05-15-2011 11:05 PM
Our configuration is:
= NetBackup 6.5.6 on a Solaris 10 serveur based on T2+ processors
= A Data Domain OST device with DD Boost
= Network is 10 Gb/s Ethernet
Maximum performance of a single stream is about 30 MB/s... we can set a lot of streams, but performance of each individual stream is remains low !
On Linux processors, or on Solaris processors but without DD Boost, performance is good (between 100 MB/s and 200 MB/s for each stream).
Does anyone has experienced this?
05-16-2011 12:22 AM
Turn boost off and have a look at the performance..........
05-16-2011 01:36 AM
It is better without boost...
"On Solaris processors without DD Boost, performance is good (between 100 MB/s and 200 MB/s for each stream)."
However, as some of my Solaris media servers have only 1 Gb/s Ethernet attachements, I need DD boost to reach the target throughput !
05-16-2011 01:46 AM
Hi,
I saw the exact same thing (on windows). The problem is that the performance figures you might have been promised relate more to a environment with mulitple SAN media servers, and not a few media servers with lots of clients sending data to them.
What you must remember is that DD boost is NOT clients side dedupe, so what you're doing is turning on a deduplication engine on the media server, which talks to the DD device, and then sends the deduped data from the media to the DD. The problem is when you turn it on, the time taken to process the data on the media server (by boost) cause a delay. Your clients still send there FULL data set to the media server, whether you use boost or not. The only difference is when you use boost, it takes longer to process the same piece of data, so it can send it (deduped) to the DD device. This might alleviate the load on the DD, but it does absolutely nothing for your backup window, in fact, with boost on, it increases the window.
Thats my understanding of it from what I've seen, I look forward to hear your views.
05-16-2011 04:14 AM
Yes, I agree but it works much faster on Linux (X86) and Solaris (Sparc T2 +).
I try to:
1 / Check that I am not alone in having problems on Solaris (I have may have forgotten a prerequisite?)
2 / Check that there is no trick to go faster anyway?
Data Domain documents says that Solaris T+ is almost as fast as X86, but they don't say if it is on a small or on a large number of streams !
05-16-2011 06:41 AM
I'd check couple of things.
First, the version of the OST plug-in. Recent versions (at least 2.2.3 and 2.3.1) are able to leverage built-in cryptographic accelerator in T2+ processors (if libpkcs11.so is available). This lowers load on the media server comparing to traditional BOOST as well as comparing to transferring the entire stream to the DD box, thus speeding up backup if link between DD and Media Server is the bottleneck.
Second, network buffering settings. The OST plug-in admin guide explains in details how system should be tuned for best performance.
05-16-2011 06:48 AM
Client side dedupe doesn't shrink the backup window in NBU with built-in dedupe client either. It will still read the entire data set from disk without caching, therefore the only tangible result you could expect is reduction in traffic between the client and the media server.

Assigned task =
Using the forum thread on DD Boost performance, please explain in one to three sentences why the poster who saw the same thing on Windows says that turning boost on causes a delay.

Information given =
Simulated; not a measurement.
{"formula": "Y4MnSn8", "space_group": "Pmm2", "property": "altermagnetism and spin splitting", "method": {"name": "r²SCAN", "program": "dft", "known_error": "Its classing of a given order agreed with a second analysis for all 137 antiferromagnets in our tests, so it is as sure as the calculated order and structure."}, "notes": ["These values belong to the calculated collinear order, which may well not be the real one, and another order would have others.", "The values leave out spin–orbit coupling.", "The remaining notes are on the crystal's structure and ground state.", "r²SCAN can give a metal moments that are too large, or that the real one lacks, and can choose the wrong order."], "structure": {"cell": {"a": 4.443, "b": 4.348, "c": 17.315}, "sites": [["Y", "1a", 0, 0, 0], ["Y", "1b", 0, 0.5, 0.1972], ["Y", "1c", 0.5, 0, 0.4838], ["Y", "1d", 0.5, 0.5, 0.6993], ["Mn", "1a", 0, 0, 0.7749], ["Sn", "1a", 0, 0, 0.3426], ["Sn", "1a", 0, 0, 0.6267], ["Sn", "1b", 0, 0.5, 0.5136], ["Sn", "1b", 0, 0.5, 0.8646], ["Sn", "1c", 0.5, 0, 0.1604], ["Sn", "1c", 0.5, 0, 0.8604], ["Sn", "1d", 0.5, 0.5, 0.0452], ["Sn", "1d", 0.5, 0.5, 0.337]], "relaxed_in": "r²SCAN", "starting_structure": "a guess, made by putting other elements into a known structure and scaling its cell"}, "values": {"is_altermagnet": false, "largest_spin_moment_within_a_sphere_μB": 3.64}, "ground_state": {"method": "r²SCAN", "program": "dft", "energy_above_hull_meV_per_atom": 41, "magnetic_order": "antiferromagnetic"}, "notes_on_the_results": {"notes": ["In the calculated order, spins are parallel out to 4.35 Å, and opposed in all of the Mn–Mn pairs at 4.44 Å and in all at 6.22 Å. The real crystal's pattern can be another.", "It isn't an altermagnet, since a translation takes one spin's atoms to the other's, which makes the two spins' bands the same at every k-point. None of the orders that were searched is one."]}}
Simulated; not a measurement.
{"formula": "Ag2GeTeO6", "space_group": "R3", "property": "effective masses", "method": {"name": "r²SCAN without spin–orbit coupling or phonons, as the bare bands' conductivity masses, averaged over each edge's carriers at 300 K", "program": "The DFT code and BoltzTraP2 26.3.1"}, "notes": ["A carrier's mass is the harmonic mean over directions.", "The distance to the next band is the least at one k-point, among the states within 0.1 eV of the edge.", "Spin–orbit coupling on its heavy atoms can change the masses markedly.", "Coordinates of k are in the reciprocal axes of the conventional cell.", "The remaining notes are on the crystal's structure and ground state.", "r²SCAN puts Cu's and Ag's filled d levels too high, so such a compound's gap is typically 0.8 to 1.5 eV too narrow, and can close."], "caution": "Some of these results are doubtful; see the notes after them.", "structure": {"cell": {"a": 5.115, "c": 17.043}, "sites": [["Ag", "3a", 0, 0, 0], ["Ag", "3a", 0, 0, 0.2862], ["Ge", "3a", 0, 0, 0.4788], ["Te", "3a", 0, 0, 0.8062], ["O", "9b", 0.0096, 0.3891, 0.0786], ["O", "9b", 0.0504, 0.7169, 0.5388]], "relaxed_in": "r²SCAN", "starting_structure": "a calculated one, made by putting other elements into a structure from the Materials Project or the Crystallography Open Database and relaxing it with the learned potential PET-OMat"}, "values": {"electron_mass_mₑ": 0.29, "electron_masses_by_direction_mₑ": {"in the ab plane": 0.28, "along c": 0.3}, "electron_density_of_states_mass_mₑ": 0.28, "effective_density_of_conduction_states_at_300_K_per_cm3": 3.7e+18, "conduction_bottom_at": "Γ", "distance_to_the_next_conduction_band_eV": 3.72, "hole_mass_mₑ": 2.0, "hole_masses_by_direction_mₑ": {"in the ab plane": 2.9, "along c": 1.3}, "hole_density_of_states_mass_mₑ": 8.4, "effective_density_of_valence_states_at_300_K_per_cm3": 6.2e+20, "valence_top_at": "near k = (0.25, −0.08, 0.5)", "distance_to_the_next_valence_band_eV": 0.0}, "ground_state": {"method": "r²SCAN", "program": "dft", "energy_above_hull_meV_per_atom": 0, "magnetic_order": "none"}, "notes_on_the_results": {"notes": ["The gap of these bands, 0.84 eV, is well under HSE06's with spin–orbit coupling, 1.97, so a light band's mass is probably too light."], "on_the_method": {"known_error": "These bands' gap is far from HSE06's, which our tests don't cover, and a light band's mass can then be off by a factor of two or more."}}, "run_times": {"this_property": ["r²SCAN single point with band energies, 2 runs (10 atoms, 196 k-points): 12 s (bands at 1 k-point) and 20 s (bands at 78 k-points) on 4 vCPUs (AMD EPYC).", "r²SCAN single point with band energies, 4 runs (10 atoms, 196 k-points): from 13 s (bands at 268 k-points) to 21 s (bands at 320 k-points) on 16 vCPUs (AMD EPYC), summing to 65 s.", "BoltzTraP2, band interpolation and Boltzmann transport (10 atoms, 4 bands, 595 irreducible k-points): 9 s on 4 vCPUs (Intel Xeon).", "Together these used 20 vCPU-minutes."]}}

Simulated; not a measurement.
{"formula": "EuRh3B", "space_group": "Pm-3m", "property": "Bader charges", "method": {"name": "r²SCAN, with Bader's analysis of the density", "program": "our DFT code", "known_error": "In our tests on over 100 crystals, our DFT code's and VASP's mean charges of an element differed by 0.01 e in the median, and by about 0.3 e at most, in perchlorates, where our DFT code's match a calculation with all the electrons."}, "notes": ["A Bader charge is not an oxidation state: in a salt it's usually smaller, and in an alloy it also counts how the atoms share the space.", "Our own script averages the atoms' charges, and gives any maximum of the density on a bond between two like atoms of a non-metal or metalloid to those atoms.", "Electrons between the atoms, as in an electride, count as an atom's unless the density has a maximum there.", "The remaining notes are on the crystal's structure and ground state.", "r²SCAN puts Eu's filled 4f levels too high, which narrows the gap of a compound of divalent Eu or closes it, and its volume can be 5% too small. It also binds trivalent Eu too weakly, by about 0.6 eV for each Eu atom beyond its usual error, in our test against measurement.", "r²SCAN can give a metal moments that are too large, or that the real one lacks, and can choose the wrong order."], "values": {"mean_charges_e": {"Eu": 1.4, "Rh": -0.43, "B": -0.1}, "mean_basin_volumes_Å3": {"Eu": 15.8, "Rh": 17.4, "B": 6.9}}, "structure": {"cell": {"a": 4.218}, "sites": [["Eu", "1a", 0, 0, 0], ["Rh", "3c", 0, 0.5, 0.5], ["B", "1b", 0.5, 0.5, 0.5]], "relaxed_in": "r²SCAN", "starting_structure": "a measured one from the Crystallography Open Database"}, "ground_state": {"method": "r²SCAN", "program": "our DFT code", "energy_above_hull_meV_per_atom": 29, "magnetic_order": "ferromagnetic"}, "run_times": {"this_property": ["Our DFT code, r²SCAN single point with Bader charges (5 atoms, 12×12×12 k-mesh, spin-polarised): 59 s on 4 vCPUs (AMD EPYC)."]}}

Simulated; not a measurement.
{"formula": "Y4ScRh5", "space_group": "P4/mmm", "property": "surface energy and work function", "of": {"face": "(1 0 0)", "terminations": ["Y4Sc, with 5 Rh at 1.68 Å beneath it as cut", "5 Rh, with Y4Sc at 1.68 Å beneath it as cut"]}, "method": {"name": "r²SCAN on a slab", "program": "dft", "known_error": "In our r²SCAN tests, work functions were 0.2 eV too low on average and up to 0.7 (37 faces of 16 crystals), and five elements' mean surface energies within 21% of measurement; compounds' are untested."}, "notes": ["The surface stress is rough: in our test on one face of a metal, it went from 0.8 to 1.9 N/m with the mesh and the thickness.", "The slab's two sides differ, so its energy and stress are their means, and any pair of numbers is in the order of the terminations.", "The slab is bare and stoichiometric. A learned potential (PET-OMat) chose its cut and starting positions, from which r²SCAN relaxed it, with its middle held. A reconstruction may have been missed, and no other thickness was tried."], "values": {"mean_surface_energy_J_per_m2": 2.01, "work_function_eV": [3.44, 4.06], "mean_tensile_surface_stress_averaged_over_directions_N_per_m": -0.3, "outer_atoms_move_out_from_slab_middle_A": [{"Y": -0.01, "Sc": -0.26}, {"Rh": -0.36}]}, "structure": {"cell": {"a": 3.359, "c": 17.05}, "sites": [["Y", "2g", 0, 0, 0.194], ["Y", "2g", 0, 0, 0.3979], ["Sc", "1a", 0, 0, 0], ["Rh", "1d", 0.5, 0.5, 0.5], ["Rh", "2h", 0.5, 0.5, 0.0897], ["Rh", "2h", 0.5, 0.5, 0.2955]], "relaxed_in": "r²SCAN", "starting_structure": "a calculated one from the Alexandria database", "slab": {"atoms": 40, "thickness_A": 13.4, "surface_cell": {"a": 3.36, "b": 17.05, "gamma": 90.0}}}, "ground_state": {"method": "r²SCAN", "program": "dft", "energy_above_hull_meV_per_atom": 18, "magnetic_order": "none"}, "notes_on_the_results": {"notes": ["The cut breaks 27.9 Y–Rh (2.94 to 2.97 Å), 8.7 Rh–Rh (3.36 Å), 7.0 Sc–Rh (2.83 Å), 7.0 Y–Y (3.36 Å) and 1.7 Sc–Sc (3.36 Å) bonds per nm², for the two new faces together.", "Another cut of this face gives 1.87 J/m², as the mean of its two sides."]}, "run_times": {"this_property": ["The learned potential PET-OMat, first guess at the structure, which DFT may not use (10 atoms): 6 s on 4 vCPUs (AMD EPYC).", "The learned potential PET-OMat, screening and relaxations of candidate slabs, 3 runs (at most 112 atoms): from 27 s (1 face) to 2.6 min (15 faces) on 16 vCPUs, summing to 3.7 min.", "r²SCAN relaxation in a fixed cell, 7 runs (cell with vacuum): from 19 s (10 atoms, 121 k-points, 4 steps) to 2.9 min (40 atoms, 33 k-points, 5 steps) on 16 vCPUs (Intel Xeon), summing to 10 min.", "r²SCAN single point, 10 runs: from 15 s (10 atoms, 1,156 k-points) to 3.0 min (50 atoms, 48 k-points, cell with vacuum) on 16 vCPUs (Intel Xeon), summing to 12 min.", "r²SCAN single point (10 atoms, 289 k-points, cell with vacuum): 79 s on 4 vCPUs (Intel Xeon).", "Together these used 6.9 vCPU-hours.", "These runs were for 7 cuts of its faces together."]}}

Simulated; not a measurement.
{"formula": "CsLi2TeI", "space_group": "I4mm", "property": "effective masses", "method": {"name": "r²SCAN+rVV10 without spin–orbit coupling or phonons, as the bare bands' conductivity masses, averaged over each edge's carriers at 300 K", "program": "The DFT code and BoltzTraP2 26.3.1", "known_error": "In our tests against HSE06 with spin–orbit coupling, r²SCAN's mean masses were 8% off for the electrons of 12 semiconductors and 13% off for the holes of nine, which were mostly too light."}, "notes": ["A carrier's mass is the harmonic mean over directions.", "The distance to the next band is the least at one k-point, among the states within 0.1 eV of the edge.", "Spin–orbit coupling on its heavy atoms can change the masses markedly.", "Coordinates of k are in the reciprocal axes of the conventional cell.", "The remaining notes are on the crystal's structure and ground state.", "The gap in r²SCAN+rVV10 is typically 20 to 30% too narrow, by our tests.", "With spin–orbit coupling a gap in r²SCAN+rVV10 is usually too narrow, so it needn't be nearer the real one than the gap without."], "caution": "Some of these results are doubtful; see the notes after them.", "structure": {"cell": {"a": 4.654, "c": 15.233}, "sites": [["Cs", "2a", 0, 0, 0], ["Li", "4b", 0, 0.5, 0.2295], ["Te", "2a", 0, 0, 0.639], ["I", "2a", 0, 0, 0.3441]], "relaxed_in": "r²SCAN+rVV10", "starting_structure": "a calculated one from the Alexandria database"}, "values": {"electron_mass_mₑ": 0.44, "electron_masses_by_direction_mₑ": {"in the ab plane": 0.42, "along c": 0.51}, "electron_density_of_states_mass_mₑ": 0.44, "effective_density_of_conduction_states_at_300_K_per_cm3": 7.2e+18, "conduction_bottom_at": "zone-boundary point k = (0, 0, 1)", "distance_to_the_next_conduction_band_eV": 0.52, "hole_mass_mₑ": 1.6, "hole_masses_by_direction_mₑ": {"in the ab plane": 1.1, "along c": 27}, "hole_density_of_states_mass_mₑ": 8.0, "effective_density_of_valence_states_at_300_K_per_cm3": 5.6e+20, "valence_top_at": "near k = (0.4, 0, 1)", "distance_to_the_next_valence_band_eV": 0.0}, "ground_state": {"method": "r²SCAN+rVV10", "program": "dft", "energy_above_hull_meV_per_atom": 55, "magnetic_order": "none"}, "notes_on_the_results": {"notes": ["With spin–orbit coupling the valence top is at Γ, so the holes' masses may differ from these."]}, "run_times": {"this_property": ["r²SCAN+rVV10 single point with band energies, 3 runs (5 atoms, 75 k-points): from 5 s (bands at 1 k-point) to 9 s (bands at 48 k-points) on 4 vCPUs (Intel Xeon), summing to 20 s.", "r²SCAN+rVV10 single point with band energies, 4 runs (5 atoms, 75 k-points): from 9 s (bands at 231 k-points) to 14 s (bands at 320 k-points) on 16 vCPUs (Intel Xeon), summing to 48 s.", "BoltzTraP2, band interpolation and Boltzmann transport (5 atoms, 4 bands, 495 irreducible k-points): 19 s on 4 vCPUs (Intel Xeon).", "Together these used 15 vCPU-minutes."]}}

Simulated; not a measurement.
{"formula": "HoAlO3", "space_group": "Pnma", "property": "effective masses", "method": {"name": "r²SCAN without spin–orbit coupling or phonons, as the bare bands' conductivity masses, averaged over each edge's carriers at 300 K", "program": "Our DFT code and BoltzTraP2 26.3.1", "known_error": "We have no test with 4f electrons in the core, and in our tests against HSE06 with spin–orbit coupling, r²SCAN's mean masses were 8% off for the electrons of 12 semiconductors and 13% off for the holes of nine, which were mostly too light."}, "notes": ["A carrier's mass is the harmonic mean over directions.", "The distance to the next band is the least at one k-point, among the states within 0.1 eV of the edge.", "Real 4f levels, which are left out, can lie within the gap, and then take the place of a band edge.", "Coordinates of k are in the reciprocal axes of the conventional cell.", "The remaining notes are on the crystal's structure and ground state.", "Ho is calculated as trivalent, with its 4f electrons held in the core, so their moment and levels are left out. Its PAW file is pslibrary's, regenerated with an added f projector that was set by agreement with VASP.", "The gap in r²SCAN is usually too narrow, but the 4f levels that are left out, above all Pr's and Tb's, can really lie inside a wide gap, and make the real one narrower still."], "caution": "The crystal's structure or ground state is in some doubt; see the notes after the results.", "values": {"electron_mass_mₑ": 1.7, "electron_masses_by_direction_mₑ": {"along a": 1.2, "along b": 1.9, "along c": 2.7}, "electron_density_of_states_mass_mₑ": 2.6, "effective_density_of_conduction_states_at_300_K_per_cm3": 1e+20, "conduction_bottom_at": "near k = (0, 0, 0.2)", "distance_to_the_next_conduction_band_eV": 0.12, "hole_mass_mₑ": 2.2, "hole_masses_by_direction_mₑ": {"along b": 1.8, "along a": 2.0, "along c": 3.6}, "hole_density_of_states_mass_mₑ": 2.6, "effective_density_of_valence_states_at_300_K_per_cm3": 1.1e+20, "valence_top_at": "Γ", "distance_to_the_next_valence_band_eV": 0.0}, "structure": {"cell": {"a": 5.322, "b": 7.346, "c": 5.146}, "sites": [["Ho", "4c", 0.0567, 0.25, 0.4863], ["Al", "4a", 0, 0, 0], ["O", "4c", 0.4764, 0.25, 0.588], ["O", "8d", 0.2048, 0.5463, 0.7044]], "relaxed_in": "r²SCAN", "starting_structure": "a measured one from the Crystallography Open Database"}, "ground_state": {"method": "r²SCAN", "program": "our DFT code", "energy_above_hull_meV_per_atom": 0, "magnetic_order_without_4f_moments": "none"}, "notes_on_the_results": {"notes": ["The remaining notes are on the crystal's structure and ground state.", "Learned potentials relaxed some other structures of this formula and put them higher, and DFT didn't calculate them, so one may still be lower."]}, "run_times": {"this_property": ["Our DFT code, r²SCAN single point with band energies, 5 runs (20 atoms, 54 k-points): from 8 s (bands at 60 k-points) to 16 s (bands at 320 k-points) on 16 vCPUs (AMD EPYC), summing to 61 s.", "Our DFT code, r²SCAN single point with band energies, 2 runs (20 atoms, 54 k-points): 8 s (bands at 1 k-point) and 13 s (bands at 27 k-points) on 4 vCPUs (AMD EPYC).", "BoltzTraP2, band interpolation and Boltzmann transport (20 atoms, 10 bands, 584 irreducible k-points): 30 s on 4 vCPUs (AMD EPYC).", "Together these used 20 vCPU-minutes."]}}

Solved exercise =
Turning boost on starts a deduplication engine on the media server, and the time that server takes to process the data causes the delay. The clients still send their full data set to the media server either way, but with boost it takes longer to process the same piece of data so that it can be sent deduped to the DD device.